Twice this past month, I was fed info by financial institutions that did not jive. The data presented to me seemed right, the math added up, but when I stepped back to evaluate it, something did not sound right.
One incident involved an informal mortgage pre-approval. As I watched the lender key in my assets using advanced calculators available on the Internet, he eventually turned up numbers that seemed off. He went through the list, and we discussed my mortgage options but then read off payments that were too manageable under the terms we had selected. Had I accepted his initial offering, my mortgage payments would have been considerably lower than an apartment. After pressing him further, it turns out he was sharing rates that would have included additional fees on top of my monthly mortgage and home insurance payments.

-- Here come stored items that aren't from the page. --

Relaxed structures: Rh5PtAl6

In Rh5PtAl6, one Al atom in 18 (next to 6 Al, 2 Pt and 6 Rh) was replaced by Ge, Cd or Pb. All runs used one cell of 36 atoms, in which the atoms and the lattice relaxed.

Rh5PtAl6 (C2/m), relaxed in BEEF-vdW (VASP):
{"group": "C2/m", "cell": {"a": 4.182, "b": 12.536, "c": 6.341, "beta": 90.03}, "sites": [["Al", "4i", 0.0001, 0.5, 0.2433], ["Al", "8j", 0.0001, 0.1685, 0.2466], ["Pt", "2c", 0, 0, 0.5], ["Rh", "2a", 0, 0, 0], ["Rh", "4g", 0, 0.3341, 0], ["Rh", "4h", 0, 0.3343, 0.5]]}

Rh5PtAl6 (C2/m), relaxed in r2SCAN+SOC (our DFT code):
{"group": "C2/m", "cell": {"a": 4.142, "b": 12.418, "c": 6.259, "beta": 90.04}, "sites": [["Al", "4i", 0, 0.5, 0.2434], ["Al", "8j", 0, 0.1684, 0.2467], ["Pt", "2c", 0, 0, 0.5], ["Rh", "2a", 0, 0, 0], ["Rh", "4g", 0, 0.334, 0], ["Rh", "4h", 0, 0.3342, 0.5]]}

Rh5PtAl6 (C2/m), relaxed in HSE06 (our DFT code):
{"group": "C2/m", "cell": {"a": 4.123, "b": 12.357, "c": 6.274, "beta": 90.06}, "sites": [["Al", "4i", 0, 0.5, 0.2426], ["Al", "8j", 0.0001, 0.1686, 0.2465], ["Pt", "2c", 0, 0, 0.5], ["Rh", "2a", 0, 0, 0], ["Rh", "4g", 0, 0.3339, 0], ["Rh", "4h", 0, 0.3343, 0.5]]}

Ge substituting for Al (next to 6 Al, 2 Pt and 6 Rh) in Rh5PtAl6 (C2/m), 1 in 18, relaxed in r2SCAN (our DFT code):
36
Lattice="-4.1289 0 6.3431 6.1888 -6.1777 -0.003 6.1888 6.1777 -0.003" pbc="T T T"
Rh 6.19 -2.055 -0.001
Rh 2.062 -2.034 0.004
Rh 4.114 0 0.015
Rh 8.253 0 0.003
Rh 2.062 2.034 0.004
Rh 6.19 2.055 -0.001
Ge 2.061 0 1.521
Al 6.19 0 1.542
Al 10.313 0 1.533
Al 6.168 -4.082 1.563
Al 4.146 -2.096 1.565
Al 8.251 -2.084 1.559
Al 4.146 2.096 1.565
Al 8.251 2.084 1.559
Al 6.168 4.082 1.563
Rh 4.119 -4.122 3.166
Rh 6.192 -2.053 3.172
Rh 2.062 -2.016 3.151
Pt -0.012 0 3.178
Pt 4.139 0 3.188
Pt 8.246 0 3.162
Rh 2.062 2.016 3.151
Rh 6.192 2.053 3.172
Rh 4.119 4.122 3.166
Al 2.06 -4.09 4.77
Al -0.001 -2.081 4.778
Al 4.122 -2.084 4.781
Al -2.065 0 4.756
Al 2.059 0 4.833
Al 6.187 0 4.797
Al -0.001 2.081 4.778
Al 4.122 2.084 4.781
Al 2.06 4.09 4.77
Rh 6.185 -2.052 6.334
Rh -4.118 0 6.341
Rh 6.185 2.052 6.334

Ge substituting for Al (next to 6 Al, 2 Pt and 6 Rh) in Rh5PtAl6 (C2/m), 1 in 18, relaxed in PBEsol (our DFT code):
36
Lattice="-4.1146 0 6.35 6.1671 -6.1556 -0.0032 6.1671 6.1556 -0.0032" pbc="T T T"
Rh 2.055 -2.027 0.006
Rh 6.169 -2.047 -0.002
Rh 0.01 0 0.001
Rh 4.1 0 0.017
Rh 8.224 0 0.001
Rh 2.055 2.027 0.006
Rh 6.169 2.047 -0.002
Ge 2.054 0 1.523
Al 6.17 0 1.544
Al 10.275 0 1.534
Al 6.146 -4.067 1.564
Al 4.132 -2.089 1.567
Al 8.222 -2.076 1.561
Al 4.132 2.089 1.567
Al 8.222 2.076 1.561
Al 6.146 4.067 1.564
Rh 4.104 -4.109 3.17
Rh 2.054 -2.007 3.151
Rh 6.171 -2.045 3.177
Pt -0.012 0 3.18
Pt 4.124 0 3.189
Pt 8.218 0 3.167
Rh 2.054 2.007 3.151
Rh 6.171 2.045 3.177
Rh 4.104 4.109 3.17
Al 2.053 -4.074 4.775
Al -0.001 -2.073 4.783
Al 4.107 -2.077 4.785
Al -2.058 0 4.765
Al 2.051 0 4.833
Al 6.166 0 4.802
Al -0.001 2.073 4.783
Al 4.107 2.077 4.785
Al 2.053 4.074 4.775
Rh 6.163 -2.044 6.34
Rh 6.163 2.044 6.34

Ge substituting for Al (next to 6 Al, 2 Pt and 6 Rh) in Rh5PtAl6 (C2/m), 1 in 18, relaxed in BEEF-vdW (VASP):
36
Lattice="-4.1722 0 6.4184 6.2534 -6.2386 -0.0032 6.2534 6.2386 -0.0032" pbc="T T T"
Rh 2.084 -2.056 -0.001
Rh 6.255 -2.075 0.001
Rh 4.16 0 0.008
Rh 8.339 0 0.009
Rh 2.084 2.056 -0.001
Rh 6.255 2.075 0.001
Ge 2.08 0 1.537
Al 6.232 -4.124 1.581
Al 4.189 -2.115 1.583
Al 8.338 -2.108 1.578
Al 6.253 0 1.561
Al 10.423 0 1.552
Al 4.189 2.115 1.583
Al 8.338 2.108 1.578
Al 6.232 4.124 1.581
Rh 4.161 -4.162 3.202
Rh 6.258 -2.074 3.208
Rh 2.083 -2.035 3.191
Pt -0.018 0 3.225
Pt 4.188 0 3.232
Pt 8.332 0 3.196
Rh 2.083 2.035 3.191
Rh 6.258 2.074 3.208
Rh 4.161 4.162 3.202
Al 2.081 -4.128 4.825
Al -0.001 -2.104 4.835
Al 4.166 -2.105 4.838
Al -2.089 0 4.813
Al -0.001 2.104 4.835
Al 4.166 2.105 4.838
Al 2.081 4.128 4.825
Al 2.083 0 4.89
Al 6.251 0 4.854
Rh 6.25 -2.071 6.41
Rh -4.165 0 6.41
Rh 6.25 2.071 6.41

Ge substituting for Al (next to 6 Al, 2 Pt and 6 Rh) in Rh5PtAl6 (C2/m), 1 in 18, relaxed in r2SCAN+SOC (our DFT code):
36
Lattice="-4.1273 0 6.3458 6.1863 -6.1751 -0.003 6.1863 6.1751 -0.003" pbc="T T T"
Rh 6.188 -2.054 -0.001
Rh 2.061 -2.033 0.005
Rh 4.113 0 0.014
Rh 8.25 0 0.003
Rh 2.061 2.033 0.005
Rh 6.188 2.054 -0.001
Ge 2.06 0 1.522
Al 6.187 0 1.543
Al 10.309 0 1.534
Al 6.165 -4.081 1.564
Al 4.145 -2.094 1.566
Al 8.248 -2.082 1.56
Al 4.145 2.094 1.566
Al 8.248 2.082 1.56
Al 6.165 4.081 1.564
Rh 4.118 -4.121 3.168
Rh 6.189 -2.051 3.174
Rh 2.061 -2.015 3.153
Pt -0.01 0 3.179
Pt 4.135 0 3.189
Pt 8.243 0 3.163
Rh 2.061 2.015 3.153
Rh 6.189 2.051 3.174
Rh 4.118 4.121 3.168
Al 2.059 -4.089 4.771
Al -0.001 -2.079 4.78
Al 4.121 -2.083 4.783
Al -2.064 0 4.757
Al 2.058 0 4.835
Al 6.184 0 4.799
Al -0.001 2.079 4.78
Al 4.121 2.083 4.783
Al 2.059 4.089 4.771
Rh 6.183 -2.051 6.337
Rh -4.117 0 6.344
Rh 6.183 2.051 6.337

Ge substituting for Al (next to 6 Al, 2 Pt and 6 Rh) in Rh5PtAl6 (C2/m), 1 in 18, relaxed in HSE06 (our DFT code):
36
Lattice="-4.1099 0 6.3588 6.1583 -6.1457 -0.0043 6.1583 6.1457 -0.0043" pbc="T T T"
Rh 2.052 -2.023 0.002
Rh 6.159 -2.045 -0.001
Rh 4.094 0 0.01
Rh 8.212 0 0.002
Rh 2.052 2.023 0.002
Rh 6.159 2.045 -0.001
Ge 2.051 0 1.523
Al 6.159 0 1.541
Al 10.262 0 1.531
Al 6.139 -4.06 1.565
Al 4.124 -2.086 1.568
Al 8.21 -2.075 1.561
Al 4.124 2.086 1.568
Al 8.21 2.075 1.561
Al 6.139 4.06 1.565
Rh 4.099 -4.103 3.172
Rh 2.051 -2.006 3.161
Rh 6.159 -2.04 3.178
Pt -0.009 0 3.185
Pt 4.114 0 3.193
Pt 8.205 0 3.167
Rh 2.051 2.006 3.161
Rh 6.159 2.04 3.178
Rh 4.099 4.103 3.172
Al 2.049 -4.067 4.78
Al -0.002 -2.074 4.789
Al 4.101 -2.076 4.793
Al -2.056 0 4.77
Al 2.048 0 4.847
Al 6.155 0 4.812
Al -0.002 2.074 4.789
Al 4.101 2.076 4.793
Al 2.049 4.067 4.78
Rh 6.154 -2.042 6.35
Rh 6.154 2.042 6.35
Rh -4.099 0 6.356

Cd substituting for Al (next to 6 Al, 2 Pt and 6 Rh) in Rh5PtAl6 (C2/m), 1 in 18, relaxed in r2SCAN (our DFT code):
36
Lattice="-4.1743 0 6.24 6.2614 -6.2591 0.0001 6.2614 6.2591 0.0001" pbc="T T T"
Rh 6.261 -2.078 0.022
Rh 10.437 -2.078 0.005
Rh 8.346 0 0.035
Rh 6.261 2.078 0.022
Rh 10.437 2.078 0.005
Al 6.267 -4.158 1.537
Al 4.169 -2.099 1.536
Al 8.348 -2.125 1.539
Cd 2.089 0 1.543
Al 6.241 0 1.521
Al 10.454 0 1.514
Al 4.169 2.099 1.536
Al 8.348 2.125 1.539
Al 6.267 4.158 1.537
Rh 4.174 -4.18 3.094
Rh 6.26 -2.077 3.115
Pt 8.35 0 3.09
Rh 6.26 2.077 3.115
Rh 4.174 4.18 3.094
Rh 2.088 -2.131 3.194
Pt -0.07 0 3.179
Pt 4.237 0 3.207
Rh 2.088 2.131 3.194
Al 2.081 -4.153 4.695
Al 0.002 -2.122 4.699
Al 4.178 -2.104 4.707
Al -2.101 0 4.714
Al 2.098 0 4.727
Al 6.264 0 4.727
Al 0.002 2.122 4.699
Al 4.178 2.104 4.707
Al 2.081 4.153 4.695
Rh 4.174 -4.13 6.164
Rh 0.054 0 6.176
Rh 8.302 0 6.156
Rh 4.174 4.13 6.164

Cd substituting for Al (next to 6 Al, 2 Pt and 6 Rh) in Rh5PtAl6 (C2/m), 1 in 18, relaxed in PBEsol (our DFT code):
36
Lattice="-4.1559 0 6.2508 6.2341 -6.2328 0.0003 6.2341 6.2328 0.0003" pbc="T T T"
Rh 6.234 -2.07 0.022
Rh 10.392 -2.069 0.008
Rh 8.31 0 0.036
Rh 6.234 2.07 0.022
Rh 10.392 2.069 0.008
Al 6.245 -4.145 1.541
Al 4.146 -2.086 1.538
Al 8.312 -2.117 1.543
Cd 2.08 0 1.545
Al 6.213 0 1.521
Al 10.409 0 1.52
Al 4.146 2.086 1.538
Al 8.312 2.117 1.543
Al 6.245 4.145 1.541
Rh 4.156 -4.163 3.101
Rh 6.232 -2.067 3.117
Pt 8.313 0 3.097
Rh 6.232 2.067 3.117
Rh 4.156 4.163 3.101
Rh 2.079 -2.119 3.201
Pt -0.064 0 3.188
Pt 4.215 0 3.21
Rh 2.079 2.119 3.201
Al 2.071 -4.136 4.703
Al 0.002 -2.116 4.707
Al 4.161 -2.095 4.716
Al -2.093 0 4.725
Al 2.091 0 4.733
Al 6.236 0 4.735
Al 0.002 2.116 4.707
Al 4.161 2.095 4.716
Al 2.071 4.136 4.703
Rh 4.156 -4.115 6.174
Rh 0.051 0 6.181
Rh 8.267 0 6.168
Rh 4.156 4.115 6.174

Cd substituting for Al (next to 6 Al, 2 Pt and 6 Rh) in Rh5PtAl6 (C2/m), 1 in 18, relaxed in BEEF-vdW (VASP):
36
Lattice="-4.2146 0 6.3224 6.3235 -6.3234 0.0012 6.3235 6.3234 0.0012" pbc="T T T"
Rh 6.324 -2.099 0.025
Rh 10.54 -2.099 0.008
Rh 8.429 0 0.04
Rh 6.324 2.099 0.025
Rh 10.54 2.099 0.008
Al 6.303 0 1.541
Al 10.558 0 1.538
Al 6.33 -4.2 1.559
Al 4.21 -2.121 1.556
Al 8.432 -2.149 1.562
Cd 2.11 0 1.565
Al 4.21 2.121 1.556
Al 8.432 2.149 1.562
Al 6.33 4.2 1.559
Rh 4.216 -4.223 3.134
Pt 8.434 0 3.132
Rh 4.216 4.223 3.134
Rh 2.109 -2.158 3.245
Rh 6.323 -2.098 3.155
Pt -0.077 0 3.229
Rh 6.323 2.098 3.155
Rh 2.109 2.158 3.245
Pt 4.286 0 3.254
Al 2.101 -4.197 4.76
Al 0.003 -2.147 4.762
Al 4.221 -2.123 4.769
Al -2.125 0 4.78
Al 2.124 0 4.787
Al 6.326 0 4.791
Al 0.003 2.147 4.762
Al 4.221 2.123 4.769
Al 2.101 4.197 4.76
Rh 4.217 -4.167 6.24
Rh 8.38 0 6.236
Rh 4.217 4.167 6.24
Rh 0.061 0 6.25

Cd substituting for Al (next to 6 Al, 2 Pt and 6 Rh) in Rh5PtAl6 (C2/m), 1 in 18, relaxed in r2SCAN+SOC (our DFT code):
36
Lattice="-4.1723 0 6.2428 6.2584 -6.2559 0.0001 6.2584 6.2559 0.0001" pbc="T T T"
Rh 6.258 -2.077 0.022
Rh 10.432 -2.078 0.005
Rh 8.342 0 0.036
Rh 6.258 2.077 0.022
Rh 10.432 2.078 0.005
Al 6.264 -4.158 1.538
Al 4.167 -2.096 1.538
Al 8.344 -2.123 1.54
Cd 2.088 0 1.543
Al 6.237 0 1.522
Al 10.45 0 1.515
Al 4.167 2.096 1.538
Al 8.344 2.123 1.54
Al 6.264 4.158 1.538
Rh 4.172 -4.179 3.095
Rh 6.257 -2.076 3.117
Pt 8.346 0 3.091
Rh 6.257 2.076 3.117
Rh 4.172 4.179 3.095
Rh 2.087 -2.129 3.195
Pt -0.069 0 3.181
Pt 4.234 0 3.21
Rh 2.087 2.129 3.195
Al 2.08 -4.151 4.696
Al 0.002 -2.12 4.701
Al 4.176 -2.102 4.709
Al -2.1 0 4.715
Al 2.097 0 4.728
Al 6.261 0 4.728
Al 0.002 2.12 4.701
Al 4.176 2.102 4.709
Al 2.08 4.151 4.696
Rh 4.172 -4.127 6.166
Rh 0.054 0 6.178
Rh 8.298 0 6.157
Rh 4.172 4.127 6.166

Cd substituting for Al (next to 6 Al, 2 Pt and 6 Rh) in Rh5PtAl6 (C2/m), 1 in 18, relaxed in HSE06 (our DFT code):
36
Lattice="-4.1569 0 6.2441 6.2362 -6.2333 0.0006 6.2362 6.2333 0.0006" pbc="T T T"
Rh 6.236 -2.07 0.036
Rh 10.395 -2.071 0.001
Rh 8.312 0 0.048
Rh 6.236 2.07 0.036
Rh 10.395 2.071 0.001
Al 6.247 -4.144 1.534
Al 4.148 -2.087 1.537
Al 8.315 -2.126 1.541
Cd 2.081 0 1.542
Al 6.209 0 1.524
Al 10.418 0 1.506
Al 4.148 2.087 1.537
Al 8.315 2.126 1.541
Al 6.247 4.144 1.534
Rh 4.158 -4.165 3.083
Rh 6.234 -2.067 3.123
Pt 8.318 0 3.086
Rh 6.234 2.067 3.123
Rh 4.158 4.165 3.083
Rh 2.078 -2.12 3.21
Pt -0.07 0 3.179
Pt 4.216 0 3.225
Rh 2.078 2.12 3.21
Al 2.076 -4.132 4.698
Al 0.003 -2.112 4.704
Al 4.158 -2.098 4.714
Al -2.089 0 4.719
Al 2.089 0 4.74
Al 6.237 0 4.735
Al 0.003 2.112 4.704
Al 4.158 2.098 4.714
Al 2.076 4.132 4.698
Rh 8.269 0 6.142
Rh 4.159 -4.112 6.155
Rh 0.058 0 6.177
Rh 4.159 4.112 6.155

Pb substituting for Al (next to 6 Al, 2 Pt and 6 Rh) in Rh5PtAl6 (C2/m), 1 in 18, relaxed in r2SCAN (our DFT code):
36
Lattice="-4.1442 0 6.4302 6.2112 -6.1987 -0.0034 6.2112 6.1987 -0.0034" pbc="T T T"
Rh 4.142 -4.145 0.016
Rh 6.214 -2.067 0.015
Rh 6.214 2.067 0.015
Rh 4.142 4.145 0.016
Rh 8.287 0 0.073
Al 6.169 0 1.549
Al 6.183 -4.091 1.589
Al 4.168 -2.108 1.574
Al 8.281 -2.126 1.582
Pb 2.069 0 1.57
Al 10.392 0 1.567
Al 4.168 2.108 1.574
Al 8.281 2.126 1.582
Al 6.183 4.091 1.589
Pt 8.269 0 3.147
Rh 4.135 -4.131 3.191
Rh 6.21 -2.055 3.188
Rh 6.21 2.055 3.188
Rh 4.135 4.131 3.191
Rh 2.075 -2.082 3.322
Pt -0.058 0 3.334
Pt 4.207 0 3.336
Rh 2.075 2.082 3.322
Al 2.047 -4.116 4.821
Al 0.001 -2.126 4.841
Al -2.115 0 4.787
Al 0.001 2.126 4.841
Al 2.047 4.116 4.821
Al 4.155 -2.075 4.861
Al 2.107 0 4.93
Al 6.207 0 4.871
Al 4.155 2.075 4.861
Rh 4.133 -4.108 6.311
Rh 0.03 0 6.317
Rh 8.239 0 6.301
Rh 4.133 4.108 6.311

Pb substituting for Al (next to 6 Al, 2 Pt and 6 Rh) in Rh5PtAl6 (C2/m), 1 in 18, relaxed in PBEsol (our DFT code):
36
Lattice="-4.1298 0 6.4329 6.1899 -6.1774 -0.0031 6.1899 6.1774 -0.0031" pbc="T T T"
Rh 4.127 -4.131 0.019
Rh 6.193 -2.061 0.012
Rh 6.193 2.061 0.012
Rh 4.127 4.131 0.019
Rh 8.26 0 0.072
Al 6.149 0 1.547
Al 6.164 -4.078 1.591
Al 4.151 -2.099 1.574
Al 8.253 -2.118 1.583
Pb 2.063 0 1.571
Al 10.354 0 1.572
Al 4.151 2.099 1.574
Al 8.253 2.118 1.583
Al 6.164 4.078 1.591
Rh 4.121 -4.118 3.196
Rh 6.189 -2.046 3.187
Pt 8.24 0 3.15
Rh 6.189 2.046 3.187
Rh 4.121 4.118 3.196
Rh 2.068 -2.074 3.322
Pt -0.055 0 3.337
Pt 4.193 0 3.332
Rh 2.068 2.074 3.322
Al 2.039 -4.103 4.824
Al 0.001 -2.121 4.843
Al -2.109 0 4.795
Al 0.001 2.121 4.843
Al 2.039 4.103 4.824
Al 4.142 -2.067 4.862
Al 2.102 0 4.927
Al 6.186 0 4.872
Al 4.142 2.067 4.862
Rh 4.119 -4.094 6.316
Rh 0.03 0 6.316
Rh 8.21 0 6.31
Rh 4.119 4.094 6.316

Pb substituting for Al (next to 6 Al, 2 Pt and 6 Rh) in Rh5PtAl6 (C2/m), 1 in 18, relaxed in BEEF-vdW (VASP):
36
Lattice="-4.1891 0 6.5002 6.2801 -6.2671 -0.0023 6.2801 6.2671 -0.0023" pbc="T T T"
Rh 4.186 -4.191 0.018
Rh 6.284 -2.089 0.019
Rh 6.284 2.089 0.019
Rh 4.186 4.191 0.018
Rh 8.379 0 0.079
Al 6.252 -4.135 1.607
Al 8.373 -2.153 1.601
Al 4.214 -2.132 1.591
Pb 2.094 0 1.589
Al 6.236 0 1.567
Al 10.507 0 1.586
Al 4.214 2.132 1.591
Al 8.373 2.153 1.601
Al 6.252 4.135 1.607
Rh 4.181 -4.178 3.223
Rh 6.28 -2.077 3.223
Pt 8.361 0 3.182
Rh 6.28 2.077 3.223
Rh 4.181 4.178 3.223
Rh 2.098 -2.11 3.365
Pt -0.066 0 3.372
Pt 4.261 0 3.38
Rh 2.098 2.11 3.365
Al -2.14 0 4.842
Al 2.07 -4.162 4.877
Al 0.002 -2.151 4.894
Al 4.202 -2.097 4.914
Al 6.277 0 4.926
Al 4.202 2.097 4.914
Al 0.002 2.151 4.894
Al 2.07 4.162 4.877
Al 2.135 0 4.981
Rh 4.18 -4.149 6.375
Rh 0.038 0 6.383
Rh 8.326 0 6.369
Rh 4.18 4.149 6.375

Pb substituting for Al (next to 6 Al, 2 Pt and 6 Rh) in Rh5PtAl6 (C2/m), 1 in 18, relaxed in r2SCAN+SOC (our DFT code):
36
Lattice="-4.1418 0 6.4318 6.2079 -6.1958 -0.0031 6.2079 6.1958 -0.0031" pbc="T T T"
Rh 4.14 -4.143 0.017
Rh 6.21 -2.067 0.015
Rh 6.21 2.067 0.015
Rh 4.14 4.143 0.017
Rh 8.283 0 0.074
Al 6.18 -4.091 1.591
Al 4.165 -2.105 1.575
Al 8.277 -2.124 1.583
Pb 2.069 0 1.57
Al 6.164 0 1.55
Al 10.388 0 1.569
Al 4.165 2.105 1.575
Al 8.277 2.124 1.583
Al 6.18 4.091 1.591
Pt 8.264 0 3.146
Rh 4.133 -4.13 3.193
Rh 6.206 -2.053 3.189
Rh 6.206 2.053 3.189
Rh 4.133 4.13 3.193
Rh 2.074 -2.08 3.321
Pt -0.054 0 3.336
Pt 4.203 0 3.34
Rh 2.074 2.08 3.321
Al 2.046 -4.115 4.821
Al 0.001 -2.125 4.842
Al -2.114 0 4.785
Al 0.001 2.125 4.842
Al 2.046 4.115 4.821
Al 4.153 -2.074 4.863
Al 2.106 0 4.933
Al 6.204 0 4.871
Al 4.153 2.074 4.863
Rh 4.131 -4.107 6.314
Rh 0.028 0 6.316
Rh 8.236 0 6.301
Rh 4.131 4.107 6.314

Pb substituting for Al (next to 6 Al, 2 Pt and 6 Rh) in Rh5PtAl6 (C2/m), 1 in 18, relaxed in HSE06 (our DFT code):
36
Lattice="-4.1277 0 6.4354 6.1845 -6.1707 -0.0045 6.1845 6.1707 -0.0045" pbc="T T T"
Rh 4.124 -4.125 0.021
Rh 6.187 -2.06 0.016
Rh 6.187 2.06 0.016
Rh 4.124 4.125 0.021
Rh 8.251 0 0.08
Al 6.139 0 1.548
Al 6.158 -4.073 1.588
Al 4.147 -2.099 1.574
Al 8.246 -2.123 1.582
Pb 2.059 0 1.569
Al 10.352 0 1.56
Al 4.147 2.099 1.574
Al 8.246 2.123 1.582
Al 6.158 4.073 1.588
Pt 8.233 0 3.141
Rh 4.118 -4.115 3.192
Rh 6.182 -2.044 3.182
Rh 6.182 2.044 3.182
Rh 4.118 4.115 3.192
Rh 2.066 -2.069 3.336
Pt -0.052 0 3.338
Pt 4.182 0 3.342
Rh 2.066 2.069 3.336
Al 2.035 -4.095 4.822
Al 0 -2.12 4.845
Al -2.105 0 4.789
Al 0 2.12 4.845
Al 2.035 4.095 4.822
Al 4.138 -2.068 4.866
Al 2.097 0 4.944
Al 6.177 0 4.876
Al 4.138 2.068 4.866
Rh 4.114 -4.092 6.305
Rh 0.026 0 6.315
Rh 8.206 0 6.29
Rh 4.114 4.092 6.305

Financial data is supported by all sorts of calculations: ratios, historic prices, fancy reports. It's kind of romantic when you think about it. A laywoman who finds herself with extra cash on hand may feel secure enough to just jump in and invest, maybe relying on the wealth of information available. Maybe she's fortunate enough to meet an experienced financial advisor who promises her the impossible: high returns, the dream home, a comfortable retirement. Without knowing how to evaluate the intent and quality of the data presented, this hopeful investor winds up disappointed. Know those numbers that accompany portfolio activity? The fine print waives that performance. It's not guaranteed. This is common sense to many, but not all. Like the example of the woman who comes by extra cash and wants to invest. Or the high school student who wants to start preparing for her financial future early. What these hopefuls may not be aware of is that money is anchored to some sort of intention. If you're on the receiving side of it, it's the more you get the merrier. If you're on the giving side of it, it's the opportunity for security and a better lifestyle. Just because they see numbers that add up, they are blinded by the actual consequences. My monthly mortgage at five percent down payment seems pretty manageable at face value. But dig a little deeper and the additional insurance, interest rates, and other obligations, you realize it is not the reality.
How this is still allowed to happen after all the effort to protect consumers the past decade is odd. What it boils down to is the bottom line and a good marketing strategy. Just as any other goods sold in the general market, the goal is still to sell products, even financial ones, at the cost of the consumer while benefiting the seller.